I don’t remember learning how to swim. I mean I remember the process of getting better. Going to lessons and learning new strokes and dives and techniques but I could not explain how it begun — I couldn’t pin point the exact moment I knew how to swim.
But it doesn’t matter because for as long as I live, the water is going to be one of the places I feel most safe in the world. Where I feel free and untouched and away from harm.
Which is ironic that this morning I sensed a tidal wave and felt such cause for alarm.
Just try to ride the wave.
It’s the first rule of open ocean swimming that if you get caught in a current, not to fight the waves. You have to surrender, which seems counterintuitive, I know. But it’s what you have to do. You can’t panic.
Wouldn’t you want to swim away though? Retreat as far as you can from clear and present danger, thrash and pull and squirm and paddle and kick and escape.
Surprisingly, that is the exact moment when the tide will take you.
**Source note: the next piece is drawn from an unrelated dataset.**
Calculated properties

Calculations on Cu3Au-type Mn3Sb (111) (8.7 Å film) with LDA yield an electronic density of states near the Fermi level (within about 0.2 eV) of 1.427 states/eV per atom, a degree of spin polarisation around EF of -29.68 % and a maximum local spin moment of 3.143 Bohr magnetons. With rVV10, we obtain for TaMo3S6Se2 (P-6m2) an electronic density of states near the Fermi level (within about 0.4 eV) of 0.214 states/eV per atom. With HLE16, we obtain for a freestanding sheet of SnZnTe2 (remark: doubtful) a conduction band minimum below the vacuum level of 5.6 eV. With LDA, we obtain for Cl(S) (site 2 of 3) in Y3CuGeS7 (P63) (1 in 28) (remark: doubtful: it includes the strain energy of another functional's geometry) an energy of substitution of 0.7 eV. Calculations on a (0001)-oriented film of MoPt3Pd3 (about 9 Å thick (on the ordered crystal's own axes), with Au for the outermost Pd) with PBEsol yield a work function φ of 5.3 eV. With r²SCAN, we obtain for Ir3CuZn4 (100) (I4/mmm) (10.5 Å film) an average nearest-neighbor distance of 2.550 Å, a distance between the top and bottom atomic planes of the slab of 8.721 Å and a closest atom–atom distance of 2.496 Å. With PBEsol, we obtain for MgCd2Se3 (10-10) (P-3m1) (6.8 Å film) a surface energy σ of 0.7 J/m2. With r2SCAN+D3(BJ), we obtain for Sn2SSe3 (P2/m) a mean interlayer d-spacing of 6.161 Å. Calculations on Cd substituting for Na in Na2Ba2UO2S4 (P-1) (16.7% Cd) with HSE06 yield a theoretical E_gap (HOMO-LUMO) of 1.966 eV, a net spin magnetisation per cell of 1 Bohr magnetons and a maximum local spin moment of 1.080 Bohr magnetons. With r²SCAN, we obtain for Mg3Zn2In (110) (P4/mmm) (4.6 Å film) an average nearest-neighbor distance of 2.842 Å, a distance between the top and bottom atomic planes of the slab of 3.402 Å and a closest atom–atom distance of 2.726 Å. With r²SCAN, we obtain for a freestanding sheet of YFeF6 (C2/m) (2 layers) a valence band maximum below the vacuum level of 9.0 eV. Calculations on YPdNiIn (F-43m) with HSEsol+SOC yield an electronic density of states near the Fermi level (within about 0.2 eV) of 0.460 states/eV per atom and an average band velocity magnitude at EF of 7.078 10⁵ m/s. Calculations on the (110) surface of TaW4Ir5 (P4/mmm) (3.9 Å film) with PET-OMat-S (machine-learned potential) yield a surface energy σ of 3.0 J/m2. With r²SCAN, we obtain for V2Fe3Ge (P63/mmc) an electronic density of states near the Fermi level (within about 0.4 eV) of 0.762 states/eV per atom, a degree of spin polarisation around EF of 38.94 % and a maximum local spin moment of 2.148 Bohr magnetons. With HSE06+D3(BJ), we obtain for Mo4ReS5Se5 (P1) an electronic density of states near the Fermi level (within about 0.4 eV) of 0.259 states/eV per atom, a degree of spin polarisation around EF of 13.01 % and a maximum local spin moment of 0.492 Bohr magnetons. Calculations on K2TaNbO6 (Fm-3m) with SCAN+rVV10 yield an enthalpy of mixing ΔH_mix from the Pm-3m end members KTaO3 and KNbO3 of 0.143 meV/atom. Calculations on Cd substituting for In in InGaAsSb (P3m1) (1 in 9) with HSE06 (remark: doubtful: it includes the strain energy of another functional's geometry) yield an energy of substitution of 0.8 eV. Calculations on Fe3Ni4 (001) (Immm) (8.7 Å film) with EAM (force field) yield a surface energy σ of 1.7 J/m2. With PBEsol, we obtain for In(Ru) in marcasite-type RuN2 (1 in 8) an electronic density of states near the Fermi level (within about 0.4 eV) of 0.367 states/eV per atom. Calculations on Ni(Cu) in stannite Cu2ZnGeS4 (1 in 10) with r2SCAN+rVV10 yield a net spin magnetisation per cell of 1 Bohr magnetons and a maximum local spin moment of 0.751 Bohr magnetons. Calculations on Zn substituting for Cd (site 2 of 4) in MgCd4S2Se3 (Cm) (1 in 12) with r²SCAN yield an energy of substitution of -0.1 eV. Calculations on Na(Ca) in cubic antiperovskite Ca3SnO (4.76% Na) with HSE06 yield a theoretical max. energy gap near EF of 0.354 eV and a theoretical E_gap (HOMO-LUMO) of 0.000 eV. Calculations on TaAl6 (001) (I4/mmm) (14.3 Å film) with HSE06 yield an electronic density of states near the Fermi level (within about 0.2 eV) of 0.447 states/eV per atom. With rVV10, we obtain for a freestanding sheet of NbNi2Te2Se (P21/m) (2 layers) an electronic density of states near the Fermi level (within about 0.2 eV) of 0.523 states/eV per atom.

When you continue to kick and paddle and squirm and pull and thrash and try with every ounce of your being to escape.
When you absolutely refuse to ride the wave.
I’m not the best at surrendering to things in my life. Even when I say I will, I hold on, most times for dear life to whatever person, place, or thing I am being forced to let go of. I try with all my might to kick against the current, thinking if I just swim hard enough, I will return to the same familiar shore and that person who feels like home will be waiting with open arms to welcome me back on the warm, sandy seaside and we’ll skip on our merry way to the island of nothing ever changes, everything stays the same.
Turns out that island doesn’t exist and if it did, I am almost positive it would be deserted.
Because no one could live there. Always fighting against the past.
I think I need to try surfing, for many different reasons not including the group message a guy at a local bar put me in full of 40 random strangers who occasionally meet up to surf as a gang.
I need to try surfing because I am a natural born swimmer. Who loves water. Who is so unafraid of water, yet entirely always fearful of change.
I feel like all my spilled water this week actually was a premonition. But not the nefarious, malevolent kind.
It was my sign to start actually riding the wave. This life wave. To stop beating and hoping and fighting for cease, boring, half-hearted change. But rather releasing into the flow.
I’d like to think it’s no coincidence that when I pulled into my driveway this evening the last song to come on shuffle was called “Monsoon.”
Here’s to riding the wave.
Oh, what a scary and exhilarating ride it will be.